**Directions:**
One part of the entries below is wanted: the lines from the one containing "At the DFT-PBEsol" through the one containing "Ag4SnIn (P4/mmm) was". Write those out exactly and nothing else.

**Collected data entries:**
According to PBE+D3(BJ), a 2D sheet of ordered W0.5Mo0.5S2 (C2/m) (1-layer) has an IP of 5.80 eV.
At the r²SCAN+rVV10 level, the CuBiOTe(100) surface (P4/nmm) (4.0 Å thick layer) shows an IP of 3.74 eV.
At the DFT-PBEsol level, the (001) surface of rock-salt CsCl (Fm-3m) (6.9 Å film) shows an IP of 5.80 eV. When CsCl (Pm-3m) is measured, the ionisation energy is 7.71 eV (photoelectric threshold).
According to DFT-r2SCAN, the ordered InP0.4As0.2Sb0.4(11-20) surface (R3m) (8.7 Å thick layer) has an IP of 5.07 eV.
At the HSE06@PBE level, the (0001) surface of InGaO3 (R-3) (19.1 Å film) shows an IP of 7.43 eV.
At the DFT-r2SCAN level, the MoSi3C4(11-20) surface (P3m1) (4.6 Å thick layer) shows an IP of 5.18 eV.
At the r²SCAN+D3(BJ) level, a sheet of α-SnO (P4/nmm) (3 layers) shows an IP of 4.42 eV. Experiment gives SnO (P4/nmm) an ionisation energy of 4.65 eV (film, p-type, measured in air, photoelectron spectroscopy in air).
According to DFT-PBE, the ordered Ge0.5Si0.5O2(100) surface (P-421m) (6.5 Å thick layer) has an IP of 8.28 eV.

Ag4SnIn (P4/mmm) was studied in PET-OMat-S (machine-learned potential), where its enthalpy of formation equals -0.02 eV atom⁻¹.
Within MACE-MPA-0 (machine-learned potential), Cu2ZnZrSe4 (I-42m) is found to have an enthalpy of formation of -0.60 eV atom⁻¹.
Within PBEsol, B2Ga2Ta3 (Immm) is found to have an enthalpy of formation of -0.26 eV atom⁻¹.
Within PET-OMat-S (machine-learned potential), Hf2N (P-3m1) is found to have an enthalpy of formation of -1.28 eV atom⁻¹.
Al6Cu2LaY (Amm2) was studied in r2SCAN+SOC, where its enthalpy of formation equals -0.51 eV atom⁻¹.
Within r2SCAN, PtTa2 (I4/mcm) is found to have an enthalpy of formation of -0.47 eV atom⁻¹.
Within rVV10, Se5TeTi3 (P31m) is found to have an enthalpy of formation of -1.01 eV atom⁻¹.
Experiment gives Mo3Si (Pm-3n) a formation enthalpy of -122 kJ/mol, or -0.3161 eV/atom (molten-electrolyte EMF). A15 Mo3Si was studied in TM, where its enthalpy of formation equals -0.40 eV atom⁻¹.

**Answer space:**
At the DFT-PBEsol level, the (001) surface of rock-salt CsCl (Fm-3m) (6.9 Å film) shows an IP of 5.80 eV. When CsCl (Pm-3m) is measured, the ionisation energy is 7.71 eV (photoelectric threshold).
According to DFT-r2SCAN, the ordered InP0.4As0.2Sb0.4(11-20) surface (R3m) (8.7 Å thick layer) has an IP of 5.07 eV.
At the HSE06@PBE level, the (0001) surface of InGaO3 (R-3) (19.1 Å film) shows an IP of 7.43 eV.
At the DFT-r2SCAN level, the MoSi3C4(11-20) surface (P3m1) (4.6 Å thick layer) shows an IP of 5.18 eV.
At the r²SCAN+D3(BJ) level, a sheet of α-SnO (P4/nmm) (3 layers) shows an IP of 4.42 eV. Experiment gives SnO (P4/nmm) an ionisation energy of 4.65 eV (film, p-type, measured in air, photoelectron spectroscopy in air).
According to DFT-PBE, the ordered Ge0.5Si0.5O2(100) surface (P-421m) (6.5 Å thick layer) has an IP of 8.28 eV.

Ag4SnIn (P4/mmm) was studied in PET-OMat-S (machine-learned potential), where its enthalpy of formation equals -0.02 eV atom⁻¹.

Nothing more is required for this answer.